Faithful Representation is one of the characteristics of Reliability.

In formation is reliable when it is free from material error and bias and consider to be a faithful representation of the underlying transactions.

Hamdy Hafez
09-09-08, 12:11 PM
and finally by our moderator veda


Faithful representation along with substance over form, neutrality, prudence, completeness forms reliable financial statements.
The transactions or events disclosed in the financial statements must be represented faithfully.
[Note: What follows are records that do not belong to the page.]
Hg6 -0.00010 0.00012 0.00080

Br11 moved by 0.00515 -0.01409 0.00001
Na1 -0.00036 0.00030 -0.00005
Na2 -0.00215 -0.00187 0.00020
Na3 0.00111 -0.00339 0.00361
Na4 -0.00287 0.00016 0.00134
Na5 -0.00121 -0.00019 -0.00065
Na6 -0.00009 -0.00027 -0.00085
Na7 -0.00047 0.00053 0.00101
Na8 0.00101 0.00115 -0.00056
Na9 0.00215 0.00017 -0.00036
Ca1 -0.00060 0.00105 -0.00055
Cu1 -0.00021 -0.00019 0.00044
Cu2 -0.01069 0.00840 -0.00189
Cu3 0.00048 0.00094 0.00041
Cu4 0.01172 -0.01769 -0.01424
Cu5 -0.00075 0.00000 0.00061
Cu6 0.04636 -0.01441 -0.04078
Cu7 -0.00309 -0.00084 0.00136
Cu8 0.00033 -0.00066 -0.00150
Cu9 -0.00068 -0.00024 0.00047
Br1 0.00122 0.00023 0.00000
Br2 -0.00170 -0.00020 0.00020
Br3 0.00313 -0.04561 -0.00970
Br4 0.00110 0.00015 -0.00053
Br5 0.00116 0.00260 0.00024
Br6 0.00290 0.00137 0.00370
Br7 0.00172 -0.00460 0.00305
Br8 -0.00031 -0.00163 -0.00090
Br9 0.00074 -0.00099 0.00000
Br10 0.00461 -0.00004 -0.00102
Br11 -0.07170 0.07774 -0.00446
Br12 0.00467 0.00133 -0.01071
Br13 -0.04029 -0.00917 0.06414
Br14 -0.00171 -0.00455 -0.00067
Br15 0.00223 0.00104 0.00405
Br16 0.00017 -0.00048 0.00007
Br17 0.00115 -0.00258 0.00050
Br18 -0.00445 -0.00365 -0.00109
Br19 0.00017 -0.00037 0.00076
Br20 0.00050 0.00091 -0.00227
Br21 -0.00432 -0.00185 0.00250
Br22 0.03029 0.00629 0.01026
Br23 0.00023 -0.00041 0.00091
Br24 -0.00037 0.00061 0.00215
Br25 0.01029 0.00221 -0.00513
Br26 -0.00132 0.00034 0.00007
Br27 0.00009 -0.00055 0.00057
Br28 -0.00012 0.00025 -0.00247
Br29 -0.00186 -0.00206 0.00040
Br30 0.00001 -0.00009 -0.00054
Br31 0.00061 0.00079 0.00010
Br32 -0.00180 0.00004 -0.00192
Br33 0.00085 -0.00084 -0.00091
Br34 -0.00091 -0.00053 -0.00074
Br35 0.00253 -0.00002 -0.00113
Br36 -0.00053 -0.00069 0.00044
Pd1 0.00185 0.00041 -0.00155
Pd2 0.01396 0.01166 -0.00918
Hg1 -0.00069 0.00059 0.00071
Hg2 0.00371 -0.00390 0.00756
Hg3 0.00133 0.00217 -0.00074
Hg4 -0.00085 -0.00006 -0.00150
Hg5 0.00166 0.00103 0.00573
Hg6 0.00002 0.00015 0.00102

Br11 moved by -0.00390 -0.00590 0.01323
Na1 -0.00041 -0.00001 -0.00051
Na2 -0.00362 -0.00185 0.00100
Na3 0.00141 -0.00329 0.00283
Na4 -0.00327 -0.00030 0.00174
Na5 -0.00094 -0.00062 0.00037
Na6 -0.00038 -0.00031 -0.00132
Na7 -0.00054 -0.00020 0.00031
Na8 0.00068 0.00099 0.00033
Na9 0.00218 0.00086 -0.00099
Ca1 -0.00076 0.00104 -0.00077
Cu1 -0.00032 -0.00013 0.00022
Cu2 -0.00968 0.00805 -0.00174
Cu3 0.00092 0.00087 0.00012
Cu4 -0.00878 0.01645 0.02616
Cu5 -0.00056 0.00039 0.00047
Cu6 0.02101 0.00421 -0.04279
Cu7 -0.00423 -0.00035 0.00185
Cu8 0.00116 -0.00072 -0.00055
Cu9 -0.00068 -0.00019 0.00026
Br1 0.00130 0.00042 0.00031
Br2 -0.00157 -0.00010 0.00025
Br3 0.00148 -0.03877 -0.00903
Br4 0.00119 0.00030 -0.00100
Br5 0.00174 0.00262 0.00052
Br6 0.00580 0.00134 0.00299
Br7 0.00066 -0.00141 0.00038
Br8 -0.00051 -0.00167 -0.00160
Br9 0.00067 -0.00115 0.00007
Br10 0.00519 0.00092 -0.00044
Br11 -0.00195 0.01712 -0.08047
Br12 0.00438 0.00126 -0.01104
Br13 -0.04576 -0.00655 0.06811
Br14 -0.00183 -0.00435 -0.00070
Br15 0.00168 0.00082 0.00378
Br16 0.00032 -0.00080 -0.00007
Br17 0.00114 -0.00277 0.00069
Br18 -0.00067 -0.00082 0.00029
Br19 0.00033 -0.00013 0.00109
Br20 -0.00089 -0.00074 -0.00079
Br21 -0.00871 -0.00674 0.00574
Br22 0.02735 0.00839 0.00894
Br23 -0.00004 -0.00032 0.00136
Br24 0.00271 -0.00350 0.01406
Br25 -0.00680 0.00170 0.00066
Br26 -0.00159 -0.00013 0.00039
Br27 0.00011 -0.00062 0.00128
Br28 -0.00003 0.00032 -0.00207
Br29 -0.00180 -0.00246 0.00026
Br30 0.00000 -0.00001 -0.00016
Br31 0.00051 0.00067 0.00038
Br32 -0.00186 0.00056 -0.00102
Br33 0.00078 -0.00042 -0.00097
Br34 -0.00116 -0.00052 -0.00043
Br35 0.00212 0.00026 -0.00059
Br36 -0.00111 0.00010 0.00053
Pd1 0.00180 -0.00054 -0.00050
Pd2 0.01457 0.01496 -0.00495
Hg1 -0.00089 0.00143 -0.00039
Hg2 0.00452 -0.00533 0.01277
Hg3 0.00108 0.00109 -0.00053
Hg4 -0.00025 0.00024 -0.00096
Hg5 0.00255 0.00104 0.00610
Hg6 0.00030 -0.00063 -0.00023

Br11 moved by 0.00390 0.00590 -0.01323
Na1 -0.00035 0.00016 0.00000
Na2 0.00268 0.00278 0.00018
Na3 0.00073 -0.00221 0.00442
Na4 -0.00309 -0.00055 0.00107
Na5 -0.00049 -0.00067 -0.00154
Na6 -0.00035 0.00077 -0.00009
Na7 -0.00028 0.00060 0.00105
Na8 0.00069 -0.00023 -0.00158
Na9 0.00164 0.00034 0.00008
Ca1 -0.00039 0.00034 0.00025
Cu1 0.00008 -0.00030 0.00101
Cu2 -0.01054 0.00824 -0.00204
Cu3 0.00064 0.00053 0.00044
Cu4 0.01040 -0.01760 -0.01827
Cu5 -0.00057 -0.00033 0.00072
Cu6 0.01692 0.00995 -0.04482
Cu7 -0.00218 -0.00145 0.00205
Cu8 0.00026 0.00039 -0.00183
Cu9 -0.00064 -0.00007 0.00073
Br1 0.00119 0.00003 -0.00011
Br2 -0.00143 0.00019 0.00026
Br3 0.00123 -0.03772 -0.00622
Br4 0.00133 0.00043 -0.00008
Br5 0.00047 0.00252 -0.00038
Br6 -0.00824 -0.00134 -0.00041
Br7 -0.00130 0.00245 0.00097
Br8 -0.00054 -0.00176 -0.00030
Br9 0.00073 -0.00091 -0.00029
Br10 0.00489 0.00040 -0.00029
Br11 -0.02918 0.01208 0.04197
Br12 0.00430 0.00137 -0.01035
Br13 -0.04213 -0.00858 0.06403
Br14 -0.00178 -0.00414 -0.00055
Br15 0.00126 0.00116 0.00319
Br16 0.00009 -0.00011 0.00006
Br17 0.00092 -0.00266 0.00064
Br18 -0.00238 -0.00240 0.00097
Br19 0.00031 -0.00013 0.00063
Br20 0.00059 0.00139 -0.00003
Br21 0.00853 0.00694 -0.00681
Br22 0.02036 0.00898 0.00676
Br23 0.00023 -0.00054 0.00088
Br24 -0.00296 0.00312 -0.01247
Br25 0.01139 -0.00005 -0.00363
Br26 -0.00106 0.00080 -0.00061
Br27 0.00027 -0.00012 -0.00031
Br28 -0.00046 0.00073 -0.00329
Br29 -0.00112 -0.00013 -0.00068
Br30 -0.00010 -0.00003 -0.00075
Br31 0.00070 0.00091 -0.00062
Br32 -0.00153 -0.00108 -0.00245
Br33 0.00073 -0.00058 -0.00075
Br34 -0.00060 -0.00056 -0.00085
Br35 0.00228 -0.00006 -0.00103
Br36 -0.00073 -0.00041 0.00043
Pd1 0.00168 -0.00047 -0.00046
Pd2 0.01492 0.01358 -0.00874
Hg1 -0.00076 -0.00060 0.00257
Hg2 -0.00085 0.00359 -0.00706
Hg3 0.00106 0.00143 -0.00099
Hg4 -0.00071 0.00085 -0.00195
Hg5 0.00363 -0.00019 0.00519
Hg6 -0.00039 0.00093 0.00205

Br12 moved by 0.01500 0.00002 0.00002
Na1 -0.00041 0.00023 -0.00011
Na2 0.00463 0.00228 0.00235
Na3 0.00111 -0.00259 0.00338
Na4 -0.00358 -0.00012 0.00156
Na5 -0.00060 -0.00109 -0.00055
Na6 -0.00044 0.00027 -0.00039
Na7 -0.00037 0.00004 0.00048
Na8 0.00091 0.00020 -0.00090
Na9 0.00171 0.00045 -0.00083
Ca1 -0.00103 0.00112 -0.00087
Cu1 0.00046 0.00001 0.00030
Cu2 0.00002 0.01469 0.00645
Cu3 0.00059 0.00064 -0.00015
Cu4 -0.00001 -0.00030 0.00433
Cu5 -0.00091 -0.00021 0.00082
Cu6 0.01806 0.00736 -0.04378
Cu7 -0.00351 -0.00110 0.00232
Cu8 0.00072 -0.00016 -0.00117
Cu9 -0.00067 -0.00033 0.00066
Br1 0.00123 0.00019 -0.00002
Br2 -0.00138 -0.00001 0.00016
Br3 0.00125 -0.03815 -0.00781
Br4 0.00116 -0.00086 0.00005
Br5 0.00084 0.00245 -0.00009
Br6 0.00094 0.00171 0.00041
Br7 -0.00027 0.00078 0.00083
Br8 -0.00056 -0.00295 -0.00087
Br9 0.00078 -0.00094 -0.00026
Br10 0.00751 0.00098 -0.00116
Br11 -0.01454 0.01361 -0.01921
Br12 -0.03906 -0.01033 0.00382
Br13 -0.03330 -0.00952 0.06865
Br14 -0.00098 0.00009 -0.00206
Br15 0.00187 0.00140 0.00798
Br16 0.00054 -0.00031 -0.00006
Br17 0.00351 0.00055 0.00275
Br18 -0.00175 -0.00163 0.00065
Br19 0.00010 -0.00023 0.00082
Br20 0.00010 0.00091 -0.00043
Br21 -0.00004 0.00012 -0.00064
Br22 0.02848 0.00649 0.00534
Br23 -0.00008 -0.00050 0.00102
Br24 0.00050 -0.00043 0.00084
Br25 0.00292 0.00197 -0.00050
Br26 -0.00107 0.00041 0.00005
Br27 0.00023 -0.00044 0.00047
Br28 -0.00013 0.00087 -0.00278
Br29 -0.00016 -0.00243 0.00149
Br30 -0.00003 -0.00002 -0.00041
Br31 0.00059 0.00082 -0.00024
Br32 -0.00153 -0.00031 -0.00188
Br33 0.00077 -0.00060 -0.00083
Br34 -0.00081 -0.00059 -0.00063
Br35 0.00170 0.00018 -0.00034
Br36 -0.00097 -0.00020 0.00045
Pd1 0.00152 -0.00023 -0.00015
Pd2 0.01392 0.01182 -0.00635
Hg1 -0.00112 0.00040 0.00154
Hg2 0.00061 -0.00100 0.00240
Hg3 0.00237 0.00152 -0.00120
Hg4 0.00021 0.00118 -0.00151
Hg5 0.00767 0.00143 -0.02552
Hg6 -0.00024 0.00044 0.00130

Br12 moved by -0.01500 -0.00002 -0.00002
Na1 -0.00035 -0.00008 -0.00041
Na2 -0.00606 -0.00154 -0.00138
Na3 0.00102 -0.00289 0.00388
Na4 -0.00278 -0.00074 0.00124
Na5 -0.00083 -0.00019 -0.00063
Na6 -0.00030 0.00020 -0.00103
Na7 -0.00045 0.00038 0.00089
Na8 0.00046 0.00056 -0.00037
Na9 0.00210 0.00075 -0.00007
Ca1 -0.00012 0.00025 0.00037
Cu1 -0.00073 -0.00045 0.00094
Cu2 -0.01958 0.00203 -0.00927
Cu3 0.00097 0.00076 0.00071
Cu4 0.00103 0.00018 0.00451
Cu5 -0.00023 0.00028 0.00039
Cu6 0.01979 0.00691 -0.04394
Cu7 -0.00291 -0.00070 0.00161
Cu8 0.00070 -0.00017 -0.00120
Cu9 -0.00065 0.00007 0.00034
Br1 0.00127 0.00027 0.00021
Br2 -0.00163 0.00010 0.00035
Br3 0.00144 -0.03829 -0.00743
Br4 0.00137 0.00160 -0.00112
Br5 0.00137 0.00269 0.00023
Br6 -0.00357 -0.00179 0.00218
Br7 -0.00038 0.00028 0.00053
Br8 -0.00050 -0.00049 -0.00103
Br9 0.00061 -0.00112 0.00003
Br10 0.00249 0.00035 0.00047
Br11 -0.01566 0.01391 -0.01951
Br12 0.04756 0.01269 -0.02591
Br13 -0.05432 -0.00571 0.06354
Br14 -0.00263 -0.00855 0.00080
Br15 0.00101 0.00058 -0.00107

The financial statements to be represented faithfully should be
 Free from bias or lack of neutrality
 Identify the transactions
 Apply the respective measurement techniques
 Apply presentation techniques

Information has the quality of reliability when it is free from bias, material errors and the information is represented faithfully so that it could be depended upon by the users.

Hamdy Hafez
09-09-08, 12:14 PM
the perfect answer according to the F7 examiner's veiw




Answer

Faithful representation The Framework states that in order to be useful, information must be reliable and the two main components of reliability are;

1) freedom from material error and
2) faithful representation.

The Framework describes faithful representation as where the financial statements (or other information) have the characteristic that they faithfully represent the transactions and other events that have occurred.
Thus a balance sheet (statement of financial position) should faithfully represent transactions that result in assets, liabilities and equity of an entity.
Some would refer to this as showing a true and fair view.
An essential element of faithful representation is the application of the concept of substance over form. There are many examples where recording the legal form of a transaction does not convey its real substance or commercial reality. For example
"an entity may sell some inventory to a finance house and later buy it back at a price based on the original selling price plus a finance cost."
Such a transaction is really a secured loan attracting interest costs. To portray it as a sale and subsequent repurchase of inventory would not be a faithful representation of the transaction. The ‘sale’ would probably create a ‘profit’, there would be no finance cost in the income statement and the balance sheet would not show the asset of inventory or the liability to the finance house – all of which would not be representative of the economic reality. A further example is that an entity may issue loan notes that are (optionally) convertible to equity. In the past, sometimes management has argued that as they expect the loan note holders to take the equity option, the loan notes should be treated as equity (which of course would flatter the entity’s gearing). In some cases transactions similar to the above, particularly off balance sheet finance schemes, have been deliberately entered into to manipulate the balance sheet and income statement (so called creative accounting). Ratios such as return on capital employed (ROCE), asset turnover, interest cover and gearing are often used to assess the performance of an entity. If these ratios were calculated from financial statements that have been manipulated, they would be distorted (usually favourably) from the underlying substance. Clearly users cannot rely on such financial statements or any ratios calculated from them.